Self-defense was not her reason for boxing, Hardy said. She could always scrap. What girl growing up in a low-income part of Brooklyn can’t? Training in kickboxing and boxing had nothing to do with her interactions with other people and everything to do with her relationship with herself.
“I’m very vocal that boxing really changed my life and it gave me a different kind of confidence and a different way to feel strong,” Hardy said. “But not in the physical sense that you think of. For me, it came not because I got physically stronger, but I got mentally stronger. But I learned through boxing, the discipline of kickboxing, martial arts what I can put my body through and what I could withstand. I felt stronger because I knew what I could do myself. Not necessarily that I could defend myself, but I knew what I was capable of enduring.”
Hardy, 34, is known now as one of the most popular female boxers in the country. Her bout with Shelly Vincent last August aired on NBC Sports Network. Women’s boxing is a rarity on national television and Hardy, who is 20-0 boxing, is helping open the door for females in that sport.

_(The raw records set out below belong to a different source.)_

Within LDA, 6R-lead(II) iodide (No. 166) is found to have a direction-averaged hole mass mh (harmonic mean) of 0.761 m₀.

BaSrZrTiO6 (Pmmm) was studied in PBE, where its direction-averaged hole mass mh (harmonic mean) equals 1.346 m₀.

Within PBEsol, Zn6SeTe5 (No. 5) is found to have a direction-averaged hole mass mh (harmonic mean) of 0.187 m₀.

Within PBE, In3Al2P5 (Imm2) is found to have a direction-averaged hole mass mh (harmonic mean) of 0.419 m₀.

YSc2InN4 (No. 119) was studied in PBEsol, where its direction-averaged hole mass mh (harmonic mean) equals 0.394 m₀, its Voigt–Reuss–Hill shear modulus equals 126.8 GPa, its VRH-averaged elastic modulus E equals 311.4 GPa, its elastic stiffness c11 equals 343.8 GPa and its elastic stiffness c12 equals 110.5 GPa.

ordered LiAl0.25Ga0.75C (No. 215) was studied in PBEsol, where its direction-averaged hole mass mh (harmonic mean) equals 0.410 m₀, its Voigt–Reuss–Hill shear modulus equals 128.4 GPa, its VRH-averaged elastic modulus E equals 289.6 GPa, its highest zone-center phonon frequency of the computed cell equals 628.2 cm⁻¹, its energy of mixing ΔE_mix (reference states: LiGaC and LiAlC, both in space group F-43m) equals 1.035 meV per atom and its Poisson's ratio from the Hill-averaged bulk and shear moduli equals 0.128.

“The Heat” is dipping her toe now into MMA and is being supported in that decision by her boxing promoter Lou DiBella. Boxing was hit a stiff blow in New York last year when the state added a $1 million traumatic brain injury insurance policy for promoters as part of the bill legalizing MMA. After Sept. 1, all New York boxing cards in 2016 were canceled. Things are looking a little better in 2017, but the sport is nowhere near as healthy there as it used to be.

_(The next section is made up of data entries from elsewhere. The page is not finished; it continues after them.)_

α-quartz SiO2(0001) with 9.7 F per nm², etch step (*O)SiF3 + HF(g) + HF(g) → *OH + HF(g) + SiF4(g) (HF breaking the last Si-O back bond, with a second HF as the proton's relay; once the site has reacted with 1 HF), 1.44 nm² cell by r2SCAN+rVV10 -> outward surface dipole change per cell from before to after the step, with any gas-phase product removed 0.14 e Å
Si(110), with one H on each top Si atom, etch step F2(g) → F (on a further H) + F (on the site's neighbour Si), with the surface's Si-H parted, which frees HF (the first reaction of F2 near the Si-Si chain bond of (*Si)(*SiH)2SiF), 1.25 nm² cell by r2SCAN+rVV10 -> change in outward dipole moment per cell from the initial surface to the adsorbed products -0.31 e Å
Si0.5Ge0.5(100)-(2×1), with one H on each dimer atom, etch step (*Ge)(*GeH)(*Si)SiH + H(g) → (*GeH)(*Si)SiH2 + *Ge• (H• breaking the Si-Ge back bond, from the Si side), at a site with one Si that starts bonded to H at 1.49, Si at 2.36, Ge at 2.40 and Ge at 2.45 Å, whose 2.40 Å bond breaks, 1.22 nm² cell by r2SCAN+rVV10 (remark: one random arrangement of the alloy) -> change in outward dipole moment per cell from the initial surface to the adsorbed products -0.04 e Å
β-Si₃N₄(0001) with 6.0 × 10¹⁴ NH₂/cm² and 6.0 × 10¹⁴ NH/cm², etch step (*N)2(*NH)Si(CH3) + HF(g) → (*N)2SiF(CH3)···*NH2 (HF adding across the Si-N back bond (to *NH)), 1.50 nm² surface cell by r2SCAN+rVV10 -> change in outward dipole moment per cell from the initial surface to the adsorbed products -0.12 e Å
bare wurtzite ZnO(10-10), etch step *Zn + *OH + HCl(g) → *Zn-Cl + H2O(g) (HCl turning OH into H2O; once the site has reacted with 1 HCl), 1.34 nm² cell by r2SCAN+rVV10 -> outward surface dipole change per cell from before to after the step, with any gas-phase product removed -0.13 e Å
(2 × 2) reconstruction of H-covered GaP(001), reaction GaCl(g) → GaCl* (adsorption of a growth species), one H on each dimer, 1.18 nm² cell by r2SCAN+rVV10 -> change in the cell's outward dipole (with the molecule adsorbed, from the slab before adsorption) -0.07 e Å
bare (100)-oriented MgO substrate, etch step Cl2(g) → Cl (on 1 Mg) + Cl (on 1 O) (Cl2 breaking its Cl-Cl bond), 1.41 nm² surface cell by r2SCAN+rVV10 -> change in outward dipole moment per cell from the initial surface to the adsorbed products -0.93 e Å
H-terminated 4H-SiC(000-1), neutral P atom on C's site, 0.98 nm² supercell by r2SCAN+rVV10 (remark: a state is metallic, and so sensitive to the k-mesh) -> change in the cell's outward dipole (with P in the third atomic layer, from the slab with P in the fifth atomic layer) 0.17 e Å
unterminated a-InGaZnO₄ slab, etch step CF4(g) → CF3 (on 1 O) + F (on 1 Ga and 1 Zn) (CF4 breaking its C-F bond), 1.16 nm² surface cell by r2SCAN+rVV10 (remark: one patch of a glass that a learned potential made) -> change in outward dipole moment per cell from the initial surface to the adsorbed products 0.01 e Å
AlN(0001), with OH on three in four of the top Al atoms and H2O on the rest, etch step *Al + *OH + HF(g) + NH3(g) → *Al-F + H2O(g) + NH3(g) (HF turning OH into H2O, with NH3 as the proton's relay), 1.00 nm² cell by r2SCAN+rVV10 (remark: other bonds change too; the polar slab has an unscreened field; the surface is metastable, as it has a lower form) -> outward surface dipole change per cell from before to after the step, with any gas-phase product removed -0.03 e Å
H/Ge(100)-(2×1) with H-Ge-Ge-H dimers, etch step (*Ge)2(*GeH)GeH + HF(g) → (*Ge)2GeHF + *GeH2 (HF breaking the Ge-Ge dimer bond), 1.28 nm² surface cell by r2SCAN+rVV10 -> change in the slab's outward dipole per simulation cell on going from the unreacted surface to the saddle point -0.15 e Å, Hirshfeld atomic charge q(F) of the reacting atom at the TS -0.15 e, Hirshfeld atomic charge q(H) of the reacting atom at the TS 0.09 e, change in outward dipole moment per cell from the initial surface to the adsorbed products -0.18 e Å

Hardy said she’s making more money for this fight against Alice Yauger for Bellator than in any of her boxing matches. Women’s MMA fighters, on average, make far more money than female boxers and women like Ronda Rousey, Miesha Tate and Holly Holm, another boxing convert, have pulled in serious purses.
As a single mother, finances are a major consideration. Hardy’s other source of income is training boxers at the famed Gleason’s Gym in Brooklyn.
While she has taken to the MMA game, training at Renzo Gracie Academy and Longo And Weidman MMA on Long Island, boxing is still her primary sport. Hardy said she has just a one-fight contract with Bellator, though there are discussions to extend it.
“There are some girls in boxing I really want to fight,” Hardy said. “I’m really hoping the MMA world opens more doors for me in boxing.”
Hardy has only been training in wrestling and Brazilian jiu-jitsu for less than a year. But she’s confident — OK, very confident — heading into her mixed martial arts debut.
“I don’t want to sound like an asshole, but I’m a different breed,” Hardy said. “I’m not like everybody else. I’m a different breed. I got fighting in my blood. This sh*t just sticks with me.”
While she stays in the limelight, Hardy plans on continuing to speak out for sexual assault victims.
“As a person who people look up to,” Hardy said, “people idolize me, they want to be like me, they love what I do with my sport, I think it’s important to tell all the girls and all the young boys out there who have been in that situation, look you don’t have to be ashamed. You don’t have to be embarrassed, it happened to me, too. And look what I’m doing with my life. I’ve turned it into something positive. It’s not something that has to drag you down the way that you think.”
Hardy was 28 when she started training. She often thinks back to that first match, still new to training in striking, seven years ago on Long Island. The woman she faced had her own karate school; Hardy won anyway.
“My mother said, ‘If you were on the street and she stole your bag, would you give a sh*t what she did for a living?’” Hardy said. “That changed everything I ever thought about going in the ring.”
The difference in setting — from ring to cage — isn’t likely to alter that feeling.